Taking out a secured or unsecured personal loan is a popular choice for many people to fund all sorts of things. Holidays, car purchases or home improvements are just a few of the many things the British public will use a personal loan to finance. However while we may have the funds and the confidence that we can afford the repayments at the time of taking out a personal loan there are sadly circumstances such as sickness or unexpected job loss that can render even the most shrewdly planned repayment schedules ineffective. It is for this very reason that many consumers take out payment protection insurance which can be a wise move covering them should unforeseen circumstances affect your ability to make repayments on a personal loan.

New data has revealed that while payment protection insurance may be worthwhile to protect yourself should you find yourself in a situation where you can’t make your loan repayments it often comes at a much higher price than you would expect.
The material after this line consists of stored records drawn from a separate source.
ML estimates (not simulated directly).

formula, symmetry, case, method, remark, result
Cu5Al, C2/m, -, ML-r²SCAN, -, predicted bandgap 0.00 eV
La2RuWO6, P2_1/c, "neutral missing O atom, O-rich", ML-r²SCAN, -, E_f 4.77 eV
amorphous 55ZrO2-23TiO2-22HfO2 (mol%), -, -, ML-r²SCAN with HSE06's shift, a learned potential made the glass; this method failed a lab check, predicted Tauc gap energy ET 4.39 eV
MoPt2Si3 in contact with zinc oxide (0001), -, -, ML-r²SCAN with HSE06 band edges, this method failed a lab check, Schottky barrier height for electrons -0.69 eV
K3NaTlInI6, C2/m, -, ML-r²SCAN+rVV10, -, hole effective mass 2.34 m₀
ruthenium(0001) bonded to sodium fluoride (001), -, -, ML-r²SCAN+rVV10, this method failed a lab check, work of interfacial separation per unit area 0.44 J m⁻²
nickel disilicide in contact with AlGaSb2(110), -, -, ML-r²SCAN, -, interfacial energy 0.83 J m⁻²
LaIr2 in contact with AlGaN2(000-1), -, -, ML-r²SCAN with HSE06 band edges, this method failed a lab check, Schottky barrier height for electrons 2.43 eV
single-layer tungsten diselenide contacted by chromium disulfide, -, -, ML-r²SCAN+rVV10 with HSE06 band edges, this method failed a lab check, Schottky barrier height for electrons 1.69 eV
CsNa7MgCo2O7, P-1, -, ML-r²SCAN+U, without LO-TO splitting, highest Γ-point phonon frequency 645 1/cm
Ba2HgAs2(131), Cmc2_1, from the bulk band edges, ML-HSE06, -, IP 3.21 eV
NaTlZnF6, C2/c, -, ML-r²SCAN+U, -, hole effective mass 11.5 m₀
a-P7S75Ti18, -, -, ML-r²SCAN+rVV10, a learned potential made the glass, energy of formation -0.58 eV/atom
"F-43m BAs(110) on F-43m GaSb(100), fit 2", -, -, ML-r²SCAN+rVV10 with HSE06 band edges, -, valence band lineup (BAs measured from GaSb) -0.37 eV
Cu2GaCrO4, C2/m, temperature: 300, ML-r²SCAN, -, "average lattice thermal conductivity κL at 300 K without isotope scattering (Boltzmann transport equation, r2SCAN) 37 W/mK"
Cs2TeSe2, P4_3, -, ML-HSE06, -, predicted bandgap 1.88 eV
amorphous 37.9Al2O3-31.7SiO2-30.3HfO2 (mol%), -, -, ML-r²SCAN+rVV10, a learned potential made the glass, elastic modulus (E) 127 GPa
Fm-3m Al(100) on R-3c LaAlO3(0001), -, -, ML-r²SCAN+rVV10 with HSE06 band edges, this method failed a lab check, Schottky barrier height for electrons 0.80 eV
Pt7Cu in contact with gallium antimonide (100), -, -, ML-r²SCAN with HSE06 band edges, this method failed a lab check, Schottky barrier height for electrons 0.44 eV
Cu2MgSiTe4, I-42m, -, ML-r²SCAN+rVV10, -, "average lattice thermal conductivity κL at 300 K without isotope scattering (Boltzmann transport equation, r2SCAN) 6.3 W/mK"
Fd-3m LaPt2(111) on Fm-3m PbS(110), -, -, ML-r²SCAN+rVV10 with HSE06 band edges, this method failed a lab check, Schottky barrier height for electrons -0.16 eV
monolayer WSe2 on TaS2, -, -, ML-r²SCAN+rVV10 with HSE06 band edges, this method failed a lab check, Schottky barrier height for electrons 1.94 eV
ZnSnS, I4_1md, "S_i diffusion, path: the easiest", ML-r²SCAN+rVV10 on a learned potential's paths, -, barrier height for migration 0.57 eV
titanium dioxide (110) [P4_2/mnm]/tetragonal MgAs4(100) junction, -, -, ML-r²SCAN+rVV10 with HSE06 band edges, -, valence band lineup (TiO2 measured from MgAs4) -2.69 eV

Output of a DFT surrogate for known or invented materials (not simulated directly)

compound & space group & case & functional & result \\
\hline
PdFe2F6 & Cmce & at 300 K & ML-DFT (r2SCAN) & 4ph percentage of the scattering rate of heat-carrying modes 9.6 \\
BZnAu2 & P4mm & - & ML-DFT (r2SCAN) & resistivity × MFP, worst axis 17.4 ×10⁻¹⁶ Ω m² \\
Rh3WPd4 & P4/mmm & - & ML-DFT (r2SCAN) & ε″ (interband, 1.25 eV) 59.5 \\
VNbSe4 & P-4m2 & - & ML-r²SCAN+rVV10 & specific heat at constant volume at 298 K 0.304 J/g·K \\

Predictions of a model fitted to DFT for materials that may not exist (not simulated directly)

crystal	method	remark	n-type SBH [eV]
YB12/CdSe(0001) interface	ML-r²SCAN with HSE06 band edges	this method failed a lab check	-0.4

ML estimates for real and hypothetical materials:

In6RhPt [I4/mmm] by ML-r2SCAN -> imaginary part of the interband dielectric function at 0.75 eV 47.7
Pr3Si2 [P4/mbm] by ML-r2SCAN -> imaginary part of the interband dielectric function at 0.75 eV 30.0
Pt3C2 [Fddd] by ML-r2SCAN -> imaginary part of the interband dielectric function at 0.75 eV 41.3
BaScSi4 [C2/m] by ML-r2SCAN -> imaginary part of the interband dielectric function at 0.75 eV 30.3
LaRhAl [Pnma] by ML-r2SCAN -> imaginary part of the interband dielectric function at 0.75 eV 44.2
SrAl [Pbam] by ML-r2SCAN -> imaginary part of the interband dielectric function at 0.75 eV 27.0
Nb5Ge2Sb [I4/mcm] by ML-r2SCAN -> imaginary part of the interband dielectric function at 0.75 eV 48.6
TiVP [Pnma] by ML-r2SCAN -> imaginary part of the interband dielectric function at 0.75 eV 50.3
Sr2Pd3Ge2 [C2/m] by ML-r2SCAN -> imaginary part of the interband dielectric function at 0.75 eV 28.8
SrRePO [P4/nmm] by ML-r2SCAN -> imaginary part of the interband dielectric function at 0.75 eV 2.14
Mg2AgPt [Pmn21] by ML-r2SCAN -> imaginary part of the interband dielectric function at 0.75 eV 50.9
Ca2Cu7Al12 [P-3] by ML-r2SCAN -> imaginary part of the interband dielectric function at 0.75 eV 70
Sm2BiSb [R-3m] by ML-r2SCAN -> imaginary part of the interband dielectric function at 0.75 eV 5.4
Au2Ag2Sn [C2/m] by ML-r2SCAN -> imaginary part of the interband dielectric function at 0.75 eV 51
Sc3PtAl3Si2 [P-62m] by ML-r2SCAN -> imaginary part of the interband dielectric function at 0.75 eV 16.7
Mg2Ni3Ga [P63/mmc] by ML-r2SCAN -> imaginary part of the interband dielectric function at 0.75 eV 57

Estimates, from a fitted model

# ML-estimated Debye temperature [kelvin]; ML-estimated Young modulus [GPa]; ML-estimated volume per atom [Å³ per atom]
FeP2S4: 279 49 19.9
Nb3H9WS3O24: 331 49 11.6
CuMoB: 529 330 10.9
B0.4W0.6: 478 480 11.4
BaTe0.4Cu2S1.6SnSe2: 229 55 25
V2Sr2Sb2OF2: 258 90 18.9
CaGe2Ir2: 291 160 17.8
Ni3InC: 324 180 11.4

# Predictions of a model fitted to DFT for known or invented materials

formula	symmetry	case	method	remark	result
tetragonal CuAu(101)/cubic barium telluride (100) interface	-	-	ML-r2SCAN+rVV10 with HSE06 band edges	this method failed a lab check	electron injection barrier 0.58 eV
Sn₃PtS₈ (0001)	#164	-	ML-r²SCAN	-	E_vac − E_VBM 6.72 eV
DyTeI	#19	-	ML-r2SCAN+rVV10	-	formation energy from the elements -1.64 eV per atom
Ga₃NiV₁₂	#47	-	ML-r²SCAN	-	plasma frequency ω_p 2.07 eV
Si₃Ag₈GeTe₁₂	#44	-	ML-r2SCAN+rVV10	-	bulk modulus B 43.8 GPa
Ba2ZnN	P-3m1	-	ML-r²SCAN	-	estimated energy band gap 0.00 eV
ZrIr₂S₅	#62	temp. 300 K	ML-r²SCAN	-	lattice thermal conductivity without isotope scattering 9.8 W/(m K)
melt-quenched amorphous Ge₂₉Sb₂₄Te₃₁Se₁₆	-	-	ML-r2SCAN+rVV10	a learned potential made the glass	Young's modulus of elasticity 26.3 GPa
TaNO₂F₆	#160	-	ML-r2SCAN+rVV10	-	effective mass of electrons 10.1 m0
Hf₇N₈ (212)	#2	-	ML-r²SCAN	-	workfunction 2.20 eV
Mg2As2O7	C2/m	-	ML-r2SCAN+U	-	formation energy from the elements -2.11 eV per atom
TaNa₃Te₄	#62	-	ML-r2SCAN and r2SCAN+rVV10	-	electronic contribution to the dielectric constant 5.74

ML-r²SCAN predicts that Cu₁₉Ge (No. 123) has a formation energy of 0.0 eV/atom. ML-HSE gives the (010) surface of La4N2Se2O (C2/m) (from the bulk band edges) a VBM depth below vacuum of 3.9 eV. ML-r²SCAN gives amorphous germanium-silicon-selenium (11 at.% Ge, 5 at.% Si and 84 at.% Se) (remark: a learned potential made the glass) a dielectric constant κ (static) of 8. ML-r²SCAN+rVV10 predicts that Hg₃NiIn₃CsAs₇ (No. 12) has a shear modulus of 15 GPa.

Moneysupermarket.com has revealed that buying payment protection insurance through your loan company could add thousands to your loan repayments in the long run.

It would seem to offer a convenient way for loan companies to make extra money at a time when they have to compete to offer lower rates on personal loans than ever before. This is especially true since consumers tend to opt for the lower rate of interest on a loan when choosing which company to use and the cost of insurance often isn’t widely publicised. Looking at the actual cost of payment protection insurance exposes exactly how much extra you could end up paying. A personal loan rate of 5.7% may seem like a fantastic deal but some lenders charge over £2,000 in insurance over five years while a personal loan with a higher rate can offer a better deal simply because the lender offers better payment protection insurance plans.

Choosing a loan company with reasonable rates on both personal loan APR and payment protection insurance is one way to save money. For example Cahoot offer very competitive deals, the APR on personal loans standing at 6.7%, however their payment protection plan would only cost £862 over five years.

While it is possible to get some great deals like this significant research into both loan APR and insurance payments is required. Additionally there are some fantastic personal loan deals out there from loan providers such as HSBC who have lowered their APR on loans of £7,000 to 6.9% and Barclaycard and Northern Rock who offer rates of just 5.7%. One way to take advantage of great loan deals and still pay less for loan insurance is to purchase your insurance separately. Buying payment protection insurance from a company such as Payprotect can cost as little as £300. It’s important to bear in mind when shopping for a personal loan that considering how much your payment protection insurance is going to cost could save you just as much money as ensuring you’ve chosen a personal loan with a great APR.